Employers—through the taxes they pay and benefits they provide—have an important but delicate role to play in the U.S. child care crisis. Employer-supported child care helps defray essential costs paid by employees, ensuring firms that otherwise freely benefit from the child care system have some necessary skin in the game. A policy agenda that promotes employer-sponsored child care without other public investments, however, could have unintended consequences for the broader U.S. labor and the overall child care market.
This column discusses how employers benefit from the child care system, opportunities and risks posed by employer-sponsored child care, and options within the CHIPS Act, including employers’ direct engagement with existing child care providers that can strengthen local child care markets across the United States.
Employers reap the benefits of their employees’ unsustainable child care costs
The U.S. child care system is primarily funded by tuition fees paid by families, with the median price ranging from $5,357 to $17,171 a year, depending on location, children’s ages, and the type of child care provider. Parents pay these high costs because they get something in return, such as peace of mind that their child is safe, and the time to pursue other activities, including education, job training, and work. In facilitating these activities, child care creates economic benefits far beyond just the families that use and pay for it.
Employer-sponsored care may help some workers access child care, but the practice at a larger scale poses broader risks
While some large firms proactively provide child care benefits to attract and retain talent, data shows that most employers regard care needs as a private matter of personal responsibility. In 2021, for example, only 11 percent of the civilian workforce had employer-provided child care benefits, including just 8 percent of those in “goods producing industries” such as semiconductor manufacturing.
By requiring employers to plan for potential child care issues, the CHIPS Act is forcing some firms to contend with a challenge they may have otherwise ignored. This should yield tangible benefits for employees in this sector, but policymakers must be thoughtful as more employers find themselves in the child care business.

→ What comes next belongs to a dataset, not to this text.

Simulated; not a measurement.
{"formula": "RaMn2F6", "space_group": "P-31m", "property": "band gap", "method": {"name": "HSE06, without phonons or spin–orbit coupling, but for the values that name the coupling", "program": "dft"}, "notes": ["The least direct gap is taken within one spin.", "HSE06's band edges were sought on its k-mesh, at points where the ground state's bands lie at or near their edges, and where its own levels pointed to a narrower gap. So a place that symmetry doesn't fix is usually taken from those bands, and is only rough.", "Excitations within a partly filled d shell can absorb light far below this gap.", "That is with the moments along c, and is only an estimate, since a magnet's band edges may be other states in the two methods.", "Coordinates of k are in the reciprocal axes of the conventional cell.", "The remaining notes are on the crystal's structure and ground state.", "Nearly all the compounds of Ra from which the hull is built are copies of like elements' compounds, so a missing competing phase is likelier than usual.", "r²SCAN+U can choose the wrong magnetic order, or give one to a crystal that really has none."], "caution": "The crystal's structure or ground state is in some doubt; see the notes after the results.", "structure": {"cell": {"a": 5.629, "c": 5.697}, "sites": [["Ra", "1a", 0, 0, 0], ["Mn", "2d", "1/3", "2/3", 0.5], ["F", "6k", 0.3783, 0, 0.2933]], "relaxed_in": "r²SCAN+U (U = 1.7 eV on Mn)", "starting_structure": "a guess, made by putting other elements into another crystal's structure, with its cell estimated from like compounds, by learned potentials and a fit to DFT's volumes"}, "values": {"band_gap_eV": 4.33, "gap_type": "indirect", "valence_top_at": "near k = (0.67, −0.33, 0.13)", "conduction_bottom_at": "Γ", "least_direct_gap_eV": 4.51, "least_direct_gap_at": "Γ", "band_gap_with_spin_orbit_eV": 4.33, "sizes_of_the_largest_moments_within_atomic_spheres_μB": {"Mn": 4.28}}, "ground_state": {"method": "r²SCAN+U", "program": "dft", "energy_above_hull_meV_per_atom": 29, "band_gap_eV": 3.17, "band_gap_with_spin_orbit_eV": 3.18, "magnetic_order": "ferromagnetic", "kind_of_order_is_decided_in_this_method": false}, "notes_on_the_results": {"notes": ["Both edges belong to the majority spin.", "Spin–orbit coupling doesn't change the gap in r²SCAN+U on this structure, and so is taken not to change HSE06's.", "The remaining notes are on the crystal's structure and ground state.", "The magnetic order is undecided, since the lowest states are too close to rank with confidence.", "The gap depends on the order: in r²SCAN+U and on the same k-points, another state, with opposed spins and no net moment, has a gap that is 0.24 eV wider."], "on_the_method": {"known_error": "We have no test on such salts of divalent manganese, and in our tests on ten ionic halides without moments, to which it gave 4 to 6 eV, HSE06 was 1.1 to 2.6 eV narrower than the measured band gap."}}, "run_times": {"this_property": ["HSE06 single point with band energies (9 atoms, 4×4×4 k-mesh, bands at 1 k-point, spin-polarised): 25 s on 16 vCPUs (AMD EPYC)."]}}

Employer-sponsored child care remains a rare benefit in the United States, but research indicates that it can be highly valuable for certain demographics. One study by Taryn Morrissey of American University and Mildred E. Warner of Cornell University finds that child care vouchers provided by a university employer were effective in reaching workers with the highest needs, including part-time workers and those with more complex child care requirements. A related study finds that workers who used these vouchers were more committed to their employers and reported less work/family stress.